LME inventories climb up but remain below recent highs
LME copper inventories posted a strong 12.4% w-o-w rise to 122,175 t on 18 July from 108,725 t in the previous week. While this build-up helped ease immediate supply tightness, it remains well below the levels seen earlier this year. In May 2025, stocks frequently surpassed 170,000 t and even hit over 200,000 t in the spring, indicating that current levels are not at multi-year highs.
Tariff uncertainty clouds outlook
Market sentiment remains cautious, partly due to the impending US copper import tariffs expected in early August. The tariff has disrupted trade flows, with buyers alternating between stockpiling and holding back. This uncertainty, coupled with weak industrial signals from China and other macroeconomic headwinds, has led many market participants to adopt a defensive stance. Additionally, profit-taking and reduced fund positioning have contributed to the softer tone.
Long-term fundamentals still supportive
Despite the short-term bearish undertone, long-term fundamentals remain constructive. Continued growth in green energy, electric vehicles, and global infrastructure is expected to boost copper demand in the coming years. For now, however, near-term volatility is likely to persist until there is more clarity on trade policy, economic trends, and stock levels.
Mine output expands globally
Copper mine production is on a stronger growth trajectory compared to recent years. According to the International Copper Study Group, global output is expected to grow 2.5% in 2025, building on a 2% rise during January-April. Key drivers include project ramp-ups in Peru, Chile, the Democratic Republic of the Congo (notably Kamoa-Kakula), and Mongolia’s Oyu Tolgoi. In the first four months, Peru’s production rose 5% y-o-y, while combined output from China and the DRC increased 4.8%. India and other Asian producers outside China also reported gains of around 3.5%.
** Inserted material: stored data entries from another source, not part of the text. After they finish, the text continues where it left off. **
Estimates from a network trained on simulations for materials that may not exist (not simulated directly):

We ran ML-DFT-r2SCAN on ZnSnN2 (P3m1) and found that its mean κ<sub>lat</sub> at 300 K with no phonon–isotope scattering (r2SCAN phonon BTE) is 7.3 W/(m·K).

We ran ML-r2SCAN+U on Mg and Mn on each other's sites in La2MgMnS6 (R-3) (charge: 0) and found that its defect formation energy E<sub>form</sub> of a closely spaced antisite pair is 0.80 eV.

We ran ML-DFT-r2SCAN on hexagonal SnCu<sub>16</sub>Ga<sub>8</sub>Mg (P-6m2) and found that its estimated band gap is 0.00 eV.

When tetragonal Ca<sub>6</sub>SiPdAu<sub>4</sub> (I4/mmm) is calculated with ML-DFT-r2SCAN, the bulk modulus B is 56 GPa.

{"compound": "hexagonal SrLa2O4", "space_group": "P6222", "method": "ML-DFT (r2SCAN)", "direction-averaged phonon thermal conductivity of the isotopically pure crystal at 300 K from the Boltzmann transport equation with r2SCAN [W/m·K]": 2.8}
{"compound": "Y2Pt2O7", "space_group": "Fd-3m", "system": "at 300 K", "method": "ML-r2SCAN+rVV10", "lattice contribution to thermal conductivity in the isotopically pure limit [W/m·K]": 21}
{"compound": "monoclinic CdBi2S4", "space_group": "P21/c", "system": "at 300 kelvin", "method": "ML-r2SCAN+rVV10", "lattice contribution to thermal conductivity in the isotopically pure limit [W/m·K]": 1.0}
{"compound": "Ho4Si2O7S3", "space_group": "I41/amd", "method": "ML-DFT (r2SCAN)", "direction-averaged phonon thermal conductivity of the isotopically pure crystal at 300 K from the Boltzmann transport equation with r2SCAN [W/m·K]": 1.5}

Spot TC/RCs under pressure
Although exact recent spot Treatment and Refining Charges (TC/RCs) have not been disclosed, market reports suggest that Chinese smelters have accepted near-zero or even negative spot TC offers. The sharp drop reflects ongoing concentrate shortages and fierce competition among smelters, which are now operating under significant margin pressure due to the tight global supply environment.